For everyday live dictation, try this sequence:

  1. Start with Base or Turbo.
  2. Dictate a normal paragraph into the app where you actually write.
  3. Check how often you fix names, punctuation, repeated words, and technical phrases.
  4. Move down if the transcript is clean enough and you want faster output.
  5. Move up if cleanup is taking more time than the heavier model would.

Do not evaluate the model from one perfect sentence. Test it on the kind of material you actually say: a customer note, a bug report, a planning thought, or a messy AI prompt with the details you usually skip when typing.

Use larger models for harder files

Existing recordings are less forgiving than live dictation. You cannot move closer to the microphone, slow down, or rephrase the first take. You have the file you have.
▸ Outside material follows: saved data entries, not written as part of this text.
Crystal & Space group & Theory & Mean electron mass [m_e] \\
\hline
Rh$_2$Ga$_2$SrC$_3$O$_{10}$ & R3m & ML-r2SCAN & 1.7 \\
KTaCl2F4 & P42/mcm & ML-r2SCAN & 18 \\
thallium strontium lanthanum bromide TlSrLaBr$_6$ & P$\bar{3}$1c & ML-r²SCAN+rVV10 & 13 \\
C6H8Cl4N4Pt & C2/c & ML-r²SCAN+rVV10 & 3 \\
cesium potassium indium antimonide CsKIn$_2$Sb$_8$ & P2 & ML-r²SCAN+rVV10 & 0.3 \\
TlVSi$_2$SnO$_{10}$ & P312 & ML-r2SCAN & 1.3 \\
W$_3$MnRbI$_2$Cl$_9$ & P$\bar{3}$ & ML-r²SCAN+U & 8 \\
mercury cadmium sulfide HgCd$_2$S$_3$ & I$\bar{4}$m2 & ML-r²SCAN+rVV10 & 0.11 \\
SnMg$_2$SiAs$_4$ & I$\bar{4}$ & ML-r2SCAN & 0.24 \\
copper indium selenide CuIn$_5$Se$_8$ & C2 & ML-HSE06 with spin-orbit coupling where it matters, over all directions & 0.13 \\
calcium sodium fluoride CaNaF$_6$ & P$\bar{1}$ & ML-r2SCAN & 12 \\
Sr$_4$Ge$_2$Te$_5$Se$_3$ & P1 & ML-r²SCAN+rVV10 & 0.5 \\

ML-r2SCAN gives LaLu(CN2)3 (space group R3c) a total (electronic + ionic) dielectric constant of 10.
ML-r2SCAN gives the (011) surface plane of ScMn2O5 (space group Cmcm) a surface energy γ of 0.9 J m-2.
ML-HSE06 predicts that Ga2Mg3Se6 (space group R3) has an estimated band gap of 2.4 eV.
ML-HSE06 gives HfSrYO4 (space group P2_1/m) an estimated band gap of 0.2 eV.
ML-r2SCAN gives a pair of Ir_Sr and Sr_Ir antisite defects in Ir5Sr9O24 (space group R-3c) (charge: 0) an energy cost of swapping two nearby atoms of 3.8 eV.
an ML model of a dielectric-dependent hybrid + SOC predicts that CaSnO3/La0.5Bi0.5GaO3 on Sr0.5Ca0.5HfO3(001) (remark: this method failed a lab check) has a VBO (CaSnO3 relative to La0.5Bi0.5GaO3) of -1.3 eV.
ML-r2SCAN gives the (010) surface plane of Nb15O37 (space group C2) a surface energy γ of 0.9 J m-2.
ML-r2SCAN gives the (011) surface plane of cesium peroxide (Cs2O2) (space group Immm) a VBM depth below vacuum of 1.6 eV.
ML-r2SCAN gives AmKSeSO8 (space group P-3) a hole effective mass mh* of 28 mₑ.
ML-r2SCAN predicts that the (11-20) surface plane of Fe3TeO6 (space group R-3) has a VBM depth below vacuum of 4.7 eV.
ML-HSE06 gives the (11-1) surface plane of KAsV2O7 (space group P2/c) (from the bulk band edges) a VBM depth below vacuum of 8.0 eV.
ML-r²SCAN+U gives CaCr3O13P3 (space group P2_1/m) a hole effective mass mh* of 9 mₑ.
ML-r²SCAN+rVV10 predicts that SnRhSr (space group P4/nmm) has an estimated band gap of 0.0 eV.
ML-r²SCAN+rVV10 with HSE06 band edges gives monolayer MoTe2 contacted by Ti (11-20) (remark: this method failed a lab check) an electron Schottky barrier of 0.8 eV.
ML-r2SCAN predicts that Bi2ThGd (space group R-3m) has a modulus of rigidity of 33 GPa.
ML-r2SCAN predicts that the (110) surface plane of Pb2Pt (space group I4/mcm) has a surface energy γ of 0.4 J m-2.
ML-r²SCAN, quasi-harmonic to first order predicts that Ca4Si23 (space group Pm-3n) has a direction-averaged linear expansion coefficient αL(300 K) computed with the r2SCAN functional of 11 ×10⁻⁶ K⁻¹.
ML-r²SCAN+rVV10 predicts that amorphous Si–N (31 at.% Si and 69 at.% N, density 2.440 g/cm³) (remark: a learned potential made the glass) has an elastic modulus of 246 GPa.
ML-r2SCAN predicts that CrGeO3 (space group Cc) has an estimated band gap of 1.4 eV.
ML-r²SCAN, quasi-harmonic to first order gives Sc9CrPPt11 (space group Pnma) a direction-averaged linear expansion coefficient αL(300 K) computed with the r2SCAN functional of 11 ×10⁻⁶ K⁻¹.
ML-r²SCAN with hybrid band edges predicts that amorphous HfO2 on SiGe (remark: a learned potential made the glass; this method failed a lab check) has an electron barrier height of 2.0 eV.
ML-r²SCAN+rVV10 predicts that monolayer PdSe2 contacted by V (110) has an unrelaxed separation energy per unit area of 5.5 J m-2.
ML-r²SCAN+rVV10 with HSE06 band edges gives Pnma SrZrO3(010) on F-43m ErNiSb(110), fit 2 (remark: 4f levels left out) a VBO (SrZrO3 relative to ErNiSb) of -4.1 eV.
ML-HSE06 predicts that ZnCu5O8 (space group F-43m) has an estimated band gap of 1.1 eV.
Q: What does ML-r2SCAN give for Mg$_2$ZnAl$_2$ (Immm)?
A: The best-axis ρλ is 8.5 ×10⁻¹⁶ Ω m².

Estimates, from a fitted model

# ML-estimated thermal conductivity [W m⁻¹ K⁻¹]; ML-estimated formation enthalpy [eV/atom]; ML-estimated highest phonon frequency [cm⁻¹]; ML-estimated bulk modulus [GPa]; ML-estimated mean atomic volume [Å³]
Cu₇B₅AuO₁₆: 3.88, -1.54, 1309, 77, 10.69
Ho₂NiSe₄ [C2/m]: 1.37, -1.54, 230, 64, 22.8
ScSiCuO: 20.9, -1.68, 509, 139, 13.19
ZrRhAs: 6.2, -1.13, 269, 175, 16.34
Zr₀.₈Si₀.₂ClO₀.₄₃: 2.17, -2.29, 614, 51, 20.1
K0.8Rb0.2Ag3Se2: 0.324, -0.50, 195, 36.0, 24.4
NiGeAs₂ [I-42d]: 14.7, -0.20, 283, 95, 17.90
RbTeAg: 1.03, -0.70, 132, 24.5, 33.2
Re₃S₄I [P-1]: 2.40, -0.54, 474, 22.3, 23.2
RbAu₂Cl₇: 0.76, -0.75, 375, 12.8, 27.9
YBi0.03Ge1.97: 11.7, -0.67, 236, 77, 20.7
PbFeC₃O₆F₇: 1.79, -1.77, 1495, 29.3, 13.57
CrCoSe₂: 2.31, -0.53, 298, 68, 17.22
CaEr₂H₈: 3.62, -0.63, 1446, 71, 10.11
Be₂SO₂: 10.1, -2.20, 1024, 82, 11.48
Cr₂NiSe₃.₃S₀.₇: 1.65, -0.65, 325, 69, 17.62
Zn₃Si₂Se₆: 2.58, -0.71, 490, 40.7, 23.5
NaCl0.75F0.25: 4.79, -2.29, 227, 29.2, 20.0
CuSbHgS: 1.35, -0.19, 279, 57, 22.3
Al0.72B0.28N: 19.3, -1.46, 983, 228, 9.38
BaAl₂SnSe₆: 0.58, -1.16, 396, 31.4, 27.7
FeTe₁.₉S₀.₁: 2.78, -0.20, 302, 91, 20.9
BeGeSb₂: 21.5, 0.00, 498, 61, 24.8
Cd₀.₇₉Ba₀.₂₁F₂: 1.38, -2.81, 410, 78, 14.08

Estimates from a network trained on simulations for real and hypothetical materials:

When hexagonal Cu3Mg2TaO6 (space group No. 193) is calculated with ML-r2SCAN, the shear modulus G is 50 GPa.
We ran ML-r2SCAN on tetragonal Ra2MgGe2O7 (space group No. 113) and found that its shear modulus G is 34.9 GPa.
We ran ML-r2SCAN on monoclinic Mg24Cr7TeO48 (space group No. 8) and found that its shear modulus G is 54 GPa.
We ran ML-r2SCAN on orthorhombic YTiTaO6 (space group No. 33) and found that its shear modulus G is 96 GPa.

Compound  Space group  Method  Result
tetragonal Ra2ZnAs2  I4/mmm  ML-r2SCAN  estimated smallest same-k valence-to-conduction gap with SOC 0.73 eV
monoclinic Pr3EuFe4O12  Pm  ML-r2SCAN+U and HSE06  electronic contribution to the polarizability 33.8 Å³ per formula unit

Li2PuO3 (lithium plutonium oxide) (space group C2/m) by ML-r2SCAN -> hole mass 7 m_e
RaSb2 (radium antimonide) (space group P21/c) by ML-r2SCAN -> hole mass 0.7 m_e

Estimates, from a fitted model

For each compound: ML-estimated band gap [eV]; ML-estimated melting temperature T_m [K]; ML-estimated highest zone-centre phonon frequency [cm⁻¹]; ML-estimated bulk modulus [GPa]
BaSn0.94Pb0.06S2 | 2.21 1253 291 34
Zn0.05In0.96Te0.04As0.95 | 0.58 1126 225 58
BiHoTe3 | 0.22 1328 153 37
Nb3.92Sb0.08O5 | 0.10 2080 679 210
Sm2Ge0.98Si0.02B2O8 | 5.71 1732 1166 170
SrTi4Fe3O12 | 1.53 1774 752 200
Si(SO3)2 | 6.77 594 1176 24
KNdGeS4 | 3.16 1281 418 27
Ca0.87Sr0.13MoO4 | 4.42 1716 887 79
K3Ta3B2S1.2O10.8 (P-62m) | 3.46 1498 1318 110
AgScZr0.25Ti0.75O4 | 2.97 1622 773 140
MnSiP2 | 1.54 1370 499 80
Tb4AlPS9 | 2.45 1542 511 68
SrEr2Al2GeS9 | 2.94 1395 477 57
Mg12Be2Ag3Bi3Se20 | 1.55 1267 427 49
Zn3CdTe4 | 2.00 1356 186 47
CsH(BrO3)2 | 5.30 500 1341 16
SnCd6As4F6 | 1.66 1006 326 61
PtBCrO4 (Pnma) | 2.38 1744 1130 200
Be0.18Cd0.82O | 2.58 1609 651 140
Ba3Er2(PSe4)4 | 2.17 1183 444 29
B0.7Al0.3P | 2.05 1965 745 140
Ba1.4NbNdO6Sr0.6 | 3.90 2318 783 130
Cs2TlBiBr6 (Fm-3m) | 2.13 851 167 17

Crystal & Space group & Case & Functional & Remark & Result \\
\hline
monoclinic Ag1 O2 Sb1 & C2/c & - & ML-r2SCAN+rVV10 & - & formation energy from the elements -1.00 eV/atom \\
GaAs0.75Sb0.25/In0.0625Al0.25Ga0.6875As0.5P0.5 on GaAs(110) & - & - & ML-HSE06 + SOC & this method failed a lab check & band offset VBM(GaAs0.75Sb0.25) − VBM(In0.0625Al0.25Ga0.6875As0.5P0.5) 0.73 eV \\
hexagonal zirconium monoarsenide & P63/mmc & - & ML-r²SCAN & - & intrinsic resistivity at 300 K 37.8 μΩ-cm \\
tetragonal As2 Lu3 O12 P1(110) & P43 & from the bulk band edges & ML-HSE06 & - & ionization potential (IP) 8.50 eV \\
monoclinic Co2 Ge1 Mn1 Se4 & C2/c & - & ML-r²SCAN & - & compression modulus 63 GPa \\
tetragonal ordered Zr0.25Ti0.75O2 & I4/m & - & ML-r²SCAN & - & low-frequency dielectric constant 53.8 \\
Ge/Ga0.8125In0.1875P heterostructure grown on Si0.0625Ge0.9375(001) & - & - & ML-HSE06 + SOC & this method failed a lab check & band offset VBM(Ge) − VBM(In0.1875Ga0.8125P) 0.86 eV \\
β-wolfram & - & dilute limit of Ag doping & ML-r²SCAN & - & E_sol relative to the pure solute element 2.36 eV \\
orthorhombic Au3 Cs6 Lu2 O24 Pa4 & Pmmm & - & ML-r²SCAN & - & formation energy from the elements -2.40 eV/atom \\
amorphous Mg–Ga–B–O–N (29.5 at.% Mg, 13.2 at.% Ga, 8.1 at.% B, 24.6 at.% O and 24.6 at.% N) & - & - & ML-r2SCAN+rVV10 & a learned potential made the glass & density 3.44 g/cc \\
1L MoTe2 supported on VN(100) & - & - & ML-r2SCAN+rVV10 & - & unrelaxed work of separation W_sep 0.61 J m-2 \\
thortveitite-type In2Si2O7(010)/TiO2(110) (P42/mnm) interface & - & - & ML-r2SCAN+rVV10 with HSE06 band edges & - & band offset VBM(In2Si2O7) − VBM(TiO2) -0.09 eV \\
cubic SrO(100)/orthorhombic MgTe2O5(001) interface, lattice match 2 & - & - & ML-r2SCAN+rVV10 with HSE06 band edges & - & band offset VBM(SrO) − VBM(MgTe2O5) -0.67 eV \\
monoclinic S1 Se1 Si1 & P21/c & selenium-site carbon & ML-r2SCAN+rVV10 with HSE06 band edges & further charges may be stable & acceptor ionization energy (0/-) 1.74 eV \\
amorphous La60Te22Zr18 oxide & - & - & ML-r2SCAN with HSE06's shift & a learned potential made the glass; this method failed a lab check & predicted optical band gap Eg from the Tauc plot 4.00 eV \\
CaSnO3/KSb0.75Ta0.25O3 heterostructure grown on BiAlO3(001) & - & - & an ML model of a dielectric-dependent hybrid + SOC & this method failed a lab check & band offset CBM(KTa0.25Sb0.75O3) − CBM(CaSnO3) -1.48 eV \\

Values estimated by a neural network for real and hypothetical materials

VScO<sub>4</sub> (space group I4<sub>1</sub>/a, no. 88), Cl<sub>O</sub> by ML-HSE06 (remark: further charges may be stable) => transition level above valence band (+1/0) 2.33 eV
Zr<sub>2</sub>YKTe<sub>6</sub> (space group C2, no. 5), Y<sub>i</sub> by ML-HSE06 (remark: further charges may be stable) => transition level above valence band (+1/0) 0.97 eV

Q: What does ML-DFT (r2SCAN) give for trigonal Ba₂Er₂O₄(CO₃) (P-3m1)?
A: The calculated density is 7.0 g cm⁻³.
K2Hg2CdS4 (Pbcn) was studied in ML-r2SCAN+rVV10 (remark: without LO-TO splitting), where its top zone-centre optical mode equals 365 cm-1.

ML-r²SCAN+rVV10 gives Er1 Pd3 S5 Tm1 (Pm-3n, cubic) a bulk over shear modulus of 4.1.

Machine-learning estimates for real and hypothetical materials (not calculations).

According to ML-r2SCAN+rVV10, Pt3Te4(0001) on a CeO2(111) substrate (remark: this method failed a lab check) has a work of separation of 0.42 J m⁻².
At the ML-r2SCAN+rVV10 level, CuAl(001) on a SrS(100) substrate, lattice match 2 (remark: this method failed a lab check) shows a work of separation of 0.96 J m⁻².
At the ML-r2SCAN+rVV10 level, HgIn(01-12) on a GaAs(110) substrate (remark: this method failed a lab check) shows a work of separation of 0.77 J m⁻².
At the ML-r2SCAN+rVV10 level, MgAu(100) on an AlInAs2(100) [zincblende (110)] substrate (remark: this method failed a lab check) shows a work of separation of 1.40 J m⁻².
According to ML-r2SCAN+rVV10, cubic LaAlO3(110) on a CuInO2(01-12) substrate (remark: this method failed a lab check) has a work of separation of 1.34 J m⁻².
At the ML-r2SCAN+rVV10 level, PbS(100) on a CuScS2(11-20) substrate (remark: this method failed a lab check) shows a work of separation of 0.72 J m⁻².
According to ML-r2SCAN+rVV10, P4/nmm SnO(001) on Pmmn Cu3Al(001) (remark: this method failed a lab check) has a work of separation of 1.09 J m⁻².
At the ML-r2SCAN+rVV10 level, Pm-3m ScRh3(100) on P-3m1 La2O3(01-11) (remark: this method failed a lab check) shows a work of separation of 1.69 J m⁻².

Learned estimates of DFT results for known or invented materials (not first-principles results):

FrMn(HSO4)(SO4)·2H2O (space group P1), (011) surface, from the bulk band edges; ML-HSE; ionization potential (IP): 6.93 eV
Y3WO6(BO3) (space group P6_3, #173), (11-20) face, from the bulk band edges; ML-HSE; ionization potential (IP): 6.55 eV
ThZrMn2Te3Se3 (space group P-1), (001) surface, from the bulk band edges; ML-HSE; ionization potential (IP): 5.68 eV
Bi2U2O9 (space group Pbcn, #60), (100) face, from the bulk band edges; ML-r²SCAN; ionization potential (IP): 6.08 eV
Mg2Ga2O5 (space group Ima2, #46), (101) face, from the bulk band edges; ML-HSE; ionization potential (IP): 6.64 eV
Hf2ZrSiO8 (space group I-42m, #121), (213) face, from the bulk band edges; ML-HSE; ionization potential (IP): 8.57 eV
ordered Cd0.5Zn0.5Te (space group P-4m2, #115), (001) face, from the bulk band edges; ML-r2SCAN+rVV10; ionization potential (IP): 5.19 eV
ZnHfO3 (space group Ibam), (100) surface, from the bulk band edges; ML-r²SCAN; ionization potential (IP): 6.61 eV
TiGe4O10 (space group P-1, #2), (011) face, from the bulk band edges; ML-HSE; ionization potential (IP): 9.14 eV
MnCr2Se4 (space group C2/m, #12), (001) face, from the bulk band edges; ML-HSE; ionization potential (IP): 5.74 eV
Zn2Ti3O8 (space group C2/m, #12), (010) face, from the bulk band edges; ML-HSE; ionization potential (IP): 7.93 eV
CuFeSc2O6 (space group R-3m, #166), (10-11) face, from the bulk band edges; ML-r²SCAN; ionization potential (IP): 6.02 eV
ordered Ca21Sb10.5As4P1.5 (space group P2_1/c, #14), (10-1) face, from the bulk band edges; ML-r2SCAN+rVV10; ionization potential (IP): 3.70 eV
NaO3 (space group Imm2), (110) surface, from the bulk band edges; ML-r²SCAN; ionization potential (IP): 5.85 eV
La2HoNbV2Cd6O18 (space group C222, #21), (001) face, from the bulk band edges; ML-r²SCAN (remark: 4f levels left out); ionization potential (IP): 5.96 eV
sodium triborate (space group Pna2_1, #33), (010) face, from the bulk band edges; ML-r²SCAN; ionization potential (IP): 7.63 eV
Sr2GaSiP (space group P21/m), (001) surface, from the bulk band edges; ML-HSE; ionization potential (IP): 2.35 eV
Ca2Bi2O2S3 (space group C2/m), (001) surface, from the bulk band edges; ML-HSE; ionization potential (IP): 5.25 eV
ordered K0.5Na0.5F (space group R-3m, #166), (11-20) face, from the bulk band edges; ML-r²SCAN; ionization potential (IP): 6.82 eV
Sr3YHO4 (space group I4/mcm, #140), (112) face, from the bulk band edges; ML-r²SCAN; ionization potential (IP): 3.01 eV
Y(HSO4)3·H2O (space group P-1, #2), (010) face, from the bulk band edges; ML-r²SCAN; ionization potential (IP): 8.47 eV
terbium stannate (space group P-1, #2), (001) face, from the bulk band edges; ML-HSE (remark: 4f levels left out); ionization potential (IP): 7.16 eV
Al2Sn2O7 (space group Fd-3m, #227), (110) face, from the bulk band edges; ML-HSE; ionization potential (IP): 7.63 eV
YSc3Se6 (space group I4_1, #80), (110) face, from the bulk band edges; ML-HSE; ionization potential (IP): 5.92 eV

Q: What does ML-r2SCAN meta-GGA give for Sr2Pt4AgIn3 in P-4m2?
A: The interband contribution to ε_2 at 3 eV is 8.6.

Task: estimate the ML-r2SCAN meta-GGA result for Ca8Ir2Au3 in Cmmm.
Answer: interband contribution to ε_2 at 3 eV 5.50

Q: What does ML-r2SCAN meta-GGA give for Ca4FMg3 in P4/mmm?
A: The interband contribution to ε_2 at 3 eV is 4.48.

Task: estimate the ML-r2SCAN meta-GGA result for Cr3Al2B2 in Cmmm.
Answer: interband contribution to ε_2 at 3 eV 16.3

Q: What does ML-r2SCAN meta-GGA give for Ca9Zr6Zn15Co16Cu24 in C2?
A: The interband contribution to ε_2 at 3 eV is 11.1.

Task: estimate the ML-r2SCAN meta-GGA result for Li4B3C9 in Amm2.
Answer: interband contribution to ε_2 at 3 eV 1.66

Q: What does ML-r2SCAN meta-GGA give for CaY2Zn9 in R-3m?
A: The interband contribution to ε_2 at 3 eV is 11.1.

Q: What does ML-r2SCAN meta-GGA give for Cu2PtB in R3?
A: The interband contribution to ε_2 at 3 eV is 13.0.

Task: estimate the ML-r2SCAN meta-GGA result for LaAu3Si2 in C2/m.
Answer: interband contribution to ε_2 at 3 eV 12.9

Q: What does ML-r2SCAN meta-GGA give for Ca2AgPd2Au5 in P-6?
A: The interband contribution to ε_2 at 3 eV is 9.2.

Q: What does ML-r2SCAN meta-GGA give for Ca2Ge2As in Immm?
A: The interband contribution to ε_2 at 3 eV is 12.3.

Q: What does ML-r2SCAN+rVV10 give for SrPdV in R-3?
A: The interband contribution to ε_2 at 3 eV is 8.8.

Task: estimate the ML-r2SCAN meta-GGA result for CaRh2Mn2 in P4/mbm.
Answer: interband contribution to ε_2 at 3 eV 12.6

Q: What does ML-r2SCAN meta-GGA give for NiAgSb4 in P21/c?
A: The interband contribution to ε_2 at 3 eV is 17.1.

Q: What does ML-r2SCAN meta-GGA give for NdAuSi2 in Pnma?
A: The interband contribution to ε_2 at 3 eV is 17.2.

Task: estimate the ML-r2SCAN meta-GGA result for Ca2La2Ir in P4/mmm.
Answer: interband contribution to ε_2 at 3 eV 7.29

Task: estimate the ML-r2SCAN meta-GGA result for IrPdCuGa in F-43m.
Answer: interband contribution to ε_2 at 3 eV 11.6

Q: What does ML-r2SCAN meta-GGA give for Mg2V2GaPt3 in Pbam?
A: The interband contribution to ε_2 at 3 eV is 14.6.

Task: estimate the ML-r2SCAN meta-GGA result for Zr2Ru3AlSi4 in P-4m2.
Answer: interband contribution to ε_2 at 3 eV 15.0

Q: What does ML-r2SCAN meta-GGA give for ZnPd3Pt4 in I4/mmm?
A: The interband contribution to ε_2 at 3 eV is 10.9.

Q: What does ML-r2SCAN meta-GGA give for Ag2ScSn3Ti6 in C2/m?
A: The interband contribution to ε_2 at 3 eV is 13.1.

Task: estimate the ML-r2SCAN meta-GGA result for Sc5C3As in Pbam.
Answer: interband contribution to ε_2 at 3 eV 10.5

Task: estimate the ML-r2SCAN meta-GGA result for SrIr3Pd2 in P6/mmm.
Answer: interband contribution to ε_2 at 3 eV 12.2

Q: What does ML-r2SCAN meta-GGA give for Ag3SbO4 in P-43n?
A: The interband contribution to ε_2 at 3 eV is 2.46.

Task: estimate the ML-r2SCAN meta-GGA result for Mn8In in I4/mmm.
Answer: interband contribution to ε_2 at 3 eV 12.5

Task: estimate the ML-r2SCAN meta-GGA result for Zr2Al5Te5Pd2Pt2 in I4/mmm.
Answer: interband contribution to ε_2 at 3 eV 12.7

Task: estimate the ML-r2SCAN meta-GGA result for HfLaAu2Co4 in P4mm.
Answer: interband contribution to ε_2 at 3 eV 14.9

Task: estimate the ML-r2SCAN meta-GGA result for Ba3ZrPd8Pt4 in Imm2.
Answer: interband contribution to ε_2 at 3 eV 13.7

Task: estimate the ML-r2SCAN meta-GGA result for YHfSn in P4/nmm.
Answer: interband contribution to ε_2 at 3 eV 12.5

Task: estimate the ML-r2SCAN meta-GGA result for Y4Zn3Ru in Pmm2.
Answer: interband contribution to ε_2 at 3 eV 9.1

Q: What does ML-r2SCAN meta-GGA give for Y2Pt3Cu in P63/mmc?
A: The interband contribution to ε_2 at 3 eV is 14.3.

Task: estimate the ML-r2SCAN meta-GGA result for Ca10Zn2Ni9Au3 in P-3m1.
Answer: interband contribution to ε_2 at 3 eV 8.6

For file transcription, choose the model before importing the file. A short, clean voice memo may be fine with Base or Small. A long recording, a noisy clip, or an interview with names and specific details deserves a stronger pass.

Use a larger model when the file includes:

  • Product names, customer names, acronyms, or technical terms.
  • Audio recorded far from the microphone.
  • Background noise, room echo, or compressed audio.
  • Material you plan to quote or reuse.
  • A long recording where repeated small errors would be tiring to fix.

The larger model does not remove the need to review. It reduces the number of obvious problems you have to catch. That matters most when the transcript becomes something other people will read or rely on.

Decide on English-only models deliberately

English-only models can be useful when your recordings are consistently in English. If most of your dictation is email, notes, prompts, and documentation in English, they are worth testing.

Be careful when your speech includes mixed-language phrases, names from other languages, or non-English source material. In those cases, an English-only model may not be the better fit even if the surrounding sentence is English.

The practical test is simple: run the same kind of phrase through both options and compare the corrections you actually make. The model that looks best on paper matters less than the one that handles your names, terms, and speaking style with fewer edits.

Tune performance before blaming accuracy

Model size is only one part of the result. The recording itself and the performance settings matter too.

In Settings, SpeakLane lets you control the active local model, filler word cleanup, Metal acceleration on Apple Silicon, CPU threads, output behavior, and history storage. If a model feels slow, check performance settings before assuming you need to drop all the way down. If a result is rough, check the microphone and recording conditions before assuming you need the largest model.

The boring inputs still matter:

  • Stay close enough to the microphone.
  • Reduce fan noise, keyboard noise, and room echo when possible.
  • Use short sessions for technical material.
  • Say unusual names clearly the first time.
  • Keep the source audio when you may need to verify a transcript later.

A cleaner recording on Small can beat a messy recording on Large. The model helps, but it cannot recover details that were never clear in the audio.

A simple default setup

If you do not want to think about model choice every day, use a two-setting routine.

Set your everyday live dictation model to Base, Small, or Turbo, depending on what feels responsive on your Mac. Use it for short notes, quick replies, AI prompt sections, and ordinary drafts.

Then switch up for important files or difficult recordings. Use Small, Medium, Large, or Turbo when the audio is long, noisy, name-heavy, or likely to be reused.

That gives you a practical split:

  • Daily capture: fast enough that you keep using it.
  • Careful transcription: accurate enough that review does not become a chore.

You can make this more precise over time. After a week, look at the edits you keep making. If they are mostly small wording fixes, the model is probably fine. If you constantly repair names, technical terms, missed words, or sentence boundaries, move up. If you spend more time waiting than editing, move down or test Turbo.

The goal is not to find the most impressive model. The goal is to make voice feel reliable enough that you use it when the thought is still fresh.